Excerpt:
»»
SSSD With Large AD and Groups

Latest response

Does anybody have experience with SSSD and a large Active Directory? We have over 150,000 user accounts and 25,000 groups, and a significant number of GPOs as well. I've received reports that RHEL servers that authenticate against our AD can experience login times of up to 10 minutes, which I assume has to do with how it is enumerating groups and group memberships. Other servers seem to not have any problems at all.

I've tried modifying the sssd.conf file to ignore nested groups, but even still users report slow logins. Are there any other ideas on how to improve login times? Maybe it isn't group related at all? Any other known sources of slow login?

Thanks!

Responses

Hi Kevin,

Ten minutes login time can't be the normal behavior ... I recommend to open a Support Case and/or contact Customer Service. :)

Regards,
Christian

Kevin, do all or some such clients experience this issue?

Is DNS straight on these systems (start first with client resolv.conf and test nslookup and dig commands)?
««
Required action:
Using the SSSD thread above, please explain in one or two sentences what the original poster assumes is causing login times of up to 10 minutes.

Information shown:
»»
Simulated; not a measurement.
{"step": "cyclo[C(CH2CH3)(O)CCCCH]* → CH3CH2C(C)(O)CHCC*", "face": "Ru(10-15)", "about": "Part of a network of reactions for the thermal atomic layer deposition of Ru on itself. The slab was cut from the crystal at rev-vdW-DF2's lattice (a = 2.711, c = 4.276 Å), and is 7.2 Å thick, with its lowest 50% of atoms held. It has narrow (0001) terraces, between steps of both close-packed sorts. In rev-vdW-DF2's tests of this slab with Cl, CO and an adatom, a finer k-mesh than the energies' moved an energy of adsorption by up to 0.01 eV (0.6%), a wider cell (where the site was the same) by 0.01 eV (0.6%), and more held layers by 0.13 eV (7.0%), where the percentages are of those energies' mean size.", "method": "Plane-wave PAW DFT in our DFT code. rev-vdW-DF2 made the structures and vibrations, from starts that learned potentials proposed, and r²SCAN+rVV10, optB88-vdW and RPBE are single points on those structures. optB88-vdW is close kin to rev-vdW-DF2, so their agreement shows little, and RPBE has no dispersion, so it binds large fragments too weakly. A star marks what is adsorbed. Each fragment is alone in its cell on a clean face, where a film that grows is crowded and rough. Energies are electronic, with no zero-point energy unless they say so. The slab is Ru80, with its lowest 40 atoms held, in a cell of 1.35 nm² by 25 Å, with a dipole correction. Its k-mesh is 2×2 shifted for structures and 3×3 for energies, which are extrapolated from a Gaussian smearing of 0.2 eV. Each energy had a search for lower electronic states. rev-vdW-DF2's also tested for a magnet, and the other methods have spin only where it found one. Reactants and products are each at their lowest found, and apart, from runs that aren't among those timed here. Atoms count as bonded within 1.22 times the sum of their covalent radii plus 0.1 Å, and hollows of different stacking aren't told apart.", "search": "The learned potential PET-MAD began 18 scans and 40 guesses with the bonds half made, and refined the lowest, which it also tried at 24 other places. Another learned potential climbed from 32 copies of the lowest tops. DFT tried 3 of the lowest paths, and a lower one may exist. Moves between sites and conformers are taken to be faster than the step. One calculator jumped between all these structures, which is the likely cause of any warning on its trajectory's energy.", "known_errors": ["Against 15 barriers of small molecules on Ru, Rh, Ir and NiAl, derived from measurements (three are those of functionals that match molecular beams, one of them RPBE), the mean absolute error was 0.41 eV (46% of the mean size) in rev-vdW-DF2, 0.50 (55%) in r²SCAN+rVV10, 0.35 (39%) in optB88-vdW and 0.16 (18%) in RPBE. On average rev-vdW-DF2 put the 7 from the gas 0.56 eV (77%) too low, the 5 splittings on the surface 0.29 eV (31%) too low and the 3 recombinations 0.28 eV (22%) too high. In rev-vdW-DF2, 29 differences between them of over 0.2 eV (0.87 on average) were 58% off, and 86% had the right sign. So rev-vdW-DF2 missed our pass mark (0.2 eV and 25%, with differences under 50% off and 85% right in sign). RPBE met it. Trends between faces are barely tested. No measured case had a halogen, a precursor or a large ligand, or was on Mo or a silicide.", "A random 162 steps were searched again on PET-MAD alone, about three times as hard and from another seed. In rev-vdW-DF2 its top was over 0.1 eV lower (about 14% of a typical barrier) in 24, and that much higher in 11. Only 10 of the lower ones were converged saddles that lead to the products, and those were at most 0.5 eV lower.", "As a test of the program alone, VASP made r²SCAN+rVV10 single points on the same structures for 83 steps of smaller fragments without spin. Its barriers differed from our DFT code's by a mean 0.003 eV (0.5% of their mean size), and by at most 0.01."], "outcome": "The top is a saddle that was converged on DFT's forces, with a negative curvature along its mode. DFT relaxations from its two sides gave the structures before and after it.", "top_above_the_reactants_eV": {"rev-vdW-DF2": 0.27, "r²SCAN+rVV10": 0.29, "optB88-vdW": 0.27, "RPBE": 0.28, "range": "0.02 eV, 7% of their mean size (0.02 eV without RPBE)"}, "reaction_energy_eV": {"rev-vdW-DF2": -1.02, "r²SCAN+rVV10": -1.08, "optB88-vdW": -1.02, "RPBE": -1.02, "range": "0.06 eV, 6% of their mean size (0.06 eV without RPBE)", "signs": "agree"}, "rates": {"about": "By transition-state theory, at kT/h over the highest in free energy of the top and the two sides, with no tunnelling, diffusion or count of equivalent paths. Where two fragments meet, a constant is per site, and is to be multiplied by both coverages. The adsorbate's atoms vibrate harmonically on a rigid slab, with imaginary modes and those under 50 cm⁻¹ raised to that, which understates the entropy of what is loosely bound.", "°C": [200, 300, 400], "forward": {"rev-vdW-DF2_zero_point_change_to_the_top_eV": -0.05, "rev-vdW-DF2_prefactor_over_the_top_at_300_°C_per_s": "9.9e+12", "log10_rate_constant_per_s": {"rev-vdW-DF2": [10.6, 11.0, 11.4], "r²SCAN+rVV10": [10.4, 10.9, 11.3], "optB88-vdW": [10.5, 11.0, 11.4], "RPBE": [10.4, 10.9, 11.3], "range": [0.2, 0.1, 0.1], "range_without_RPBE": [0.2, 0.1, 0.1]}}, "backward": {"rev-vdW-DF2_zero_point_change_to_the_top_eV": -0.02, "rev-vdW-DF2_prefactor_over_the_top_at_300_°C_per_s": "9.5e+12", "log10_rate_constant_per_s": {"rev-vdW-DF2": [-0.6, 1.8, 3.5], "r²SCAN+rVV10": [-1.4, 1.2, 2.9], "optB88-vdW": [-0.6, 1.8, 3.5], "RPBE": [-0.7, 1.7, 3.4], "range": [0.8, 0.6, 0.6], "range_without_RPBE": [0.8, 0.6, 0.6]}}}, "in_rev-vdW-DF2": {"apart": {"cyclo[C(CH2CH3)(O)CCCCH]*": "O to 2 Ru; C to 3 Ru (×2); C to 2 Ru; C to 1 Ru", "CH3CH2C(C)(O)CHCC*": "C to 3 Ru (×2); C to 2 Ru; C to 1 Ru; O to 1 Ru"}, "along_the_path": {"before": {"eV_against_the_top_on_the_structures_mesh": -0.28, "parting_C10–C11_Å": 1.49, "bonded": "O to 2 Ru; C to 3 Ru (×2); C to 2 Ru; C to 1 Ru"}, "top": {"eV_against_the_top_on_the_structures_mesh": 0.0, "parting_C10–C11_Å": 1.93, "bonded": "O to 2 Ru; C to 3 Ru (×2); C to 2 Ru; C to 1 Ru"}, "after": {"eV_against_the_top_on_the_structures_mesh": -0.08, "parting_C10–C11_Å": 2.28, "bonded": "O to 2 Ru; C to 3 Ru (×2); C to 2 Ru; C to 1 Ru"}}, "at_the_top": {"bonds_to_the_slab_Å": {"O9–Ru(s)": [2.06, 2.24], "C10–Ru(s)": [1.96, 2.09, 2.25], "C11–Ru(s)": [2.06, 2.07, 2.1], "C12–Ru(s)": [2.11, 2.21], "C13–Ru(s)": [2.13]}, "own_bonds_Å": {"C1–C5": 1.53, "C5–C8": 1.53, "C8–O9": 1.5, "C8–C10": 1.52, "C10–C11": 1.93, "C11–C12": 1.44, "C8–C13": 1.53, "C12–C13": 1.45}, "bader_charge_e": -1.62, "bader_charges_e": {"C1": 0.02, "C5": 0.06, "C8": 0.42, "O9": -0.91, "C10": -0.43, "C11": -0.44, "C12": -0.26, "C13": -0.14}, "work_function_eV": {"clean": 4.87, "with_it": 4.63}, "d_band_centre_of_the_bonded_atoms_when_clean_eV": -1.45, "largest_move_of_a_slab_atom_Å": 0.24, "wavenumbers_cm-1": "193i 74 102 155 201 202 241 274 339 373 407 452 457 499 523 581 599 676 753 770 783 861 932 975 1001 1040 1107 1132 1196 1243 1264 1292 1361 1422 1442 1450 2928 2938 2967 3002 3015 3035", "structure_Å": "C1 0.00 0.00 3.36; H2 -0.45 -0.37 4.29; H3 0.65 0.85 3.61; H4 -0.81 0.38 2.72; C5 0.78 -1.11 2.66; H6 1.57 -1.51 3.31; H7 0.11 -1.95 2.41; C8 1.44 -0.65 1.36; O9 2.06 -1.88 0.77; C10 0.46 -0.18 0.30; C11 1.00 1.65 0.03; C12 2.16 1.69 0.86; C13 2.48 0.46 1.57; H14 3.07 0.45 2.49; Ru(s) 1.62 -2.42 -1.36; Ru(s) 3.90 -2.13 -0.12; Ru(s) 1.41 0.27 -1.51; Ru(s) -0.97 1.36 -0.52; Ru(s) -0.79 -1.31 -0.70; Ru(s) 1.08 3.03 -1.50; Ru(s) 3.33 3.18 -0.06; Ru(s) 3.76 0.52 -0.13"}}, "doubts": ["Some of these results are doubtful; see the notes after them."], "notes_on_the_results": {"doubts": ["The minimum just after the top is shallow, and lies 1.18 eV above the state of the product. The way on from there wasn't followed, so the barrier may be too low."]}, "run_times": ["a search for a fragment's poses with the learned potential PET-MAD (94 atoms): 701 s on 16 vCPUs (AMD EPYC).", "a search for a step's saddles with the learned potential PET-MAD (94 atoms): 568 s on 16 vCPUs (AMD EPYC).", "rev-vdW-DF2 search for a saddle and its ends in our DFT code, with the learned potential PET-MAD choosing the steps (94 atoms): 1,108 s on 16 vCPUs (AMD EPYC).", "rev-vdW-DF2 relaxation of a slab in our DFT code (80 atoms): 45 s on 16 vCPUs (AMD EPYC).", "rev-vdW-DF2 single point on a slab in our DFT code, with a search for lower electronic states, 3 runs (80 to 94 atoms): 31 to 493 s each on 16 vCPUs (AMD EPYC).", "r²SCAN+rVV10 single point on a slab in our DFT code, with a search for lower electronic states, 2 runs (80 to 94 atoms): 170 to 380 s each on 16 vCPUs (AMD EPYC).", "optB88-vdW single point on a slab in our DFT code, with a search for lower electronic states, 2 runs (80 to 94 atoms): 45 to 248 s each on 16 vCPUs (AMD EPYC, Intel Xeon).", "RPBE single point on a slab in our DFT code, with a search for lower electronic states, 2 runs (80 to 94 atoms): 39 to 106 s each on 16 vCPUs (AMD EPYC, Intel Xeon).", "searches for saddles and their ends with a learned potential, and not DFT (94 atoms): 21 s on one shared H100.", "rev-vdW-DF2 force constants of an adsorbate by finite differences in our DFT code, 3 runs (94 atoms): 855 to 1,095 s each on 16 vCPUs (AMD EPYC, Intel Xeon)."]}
««
Worked solution:
The poster assumes the slow logins have to do with how groups and group memberships are enumerated when RHEL servers authenticate against the Active Directory, which has over 150,000 user accounts and 25,000 groups.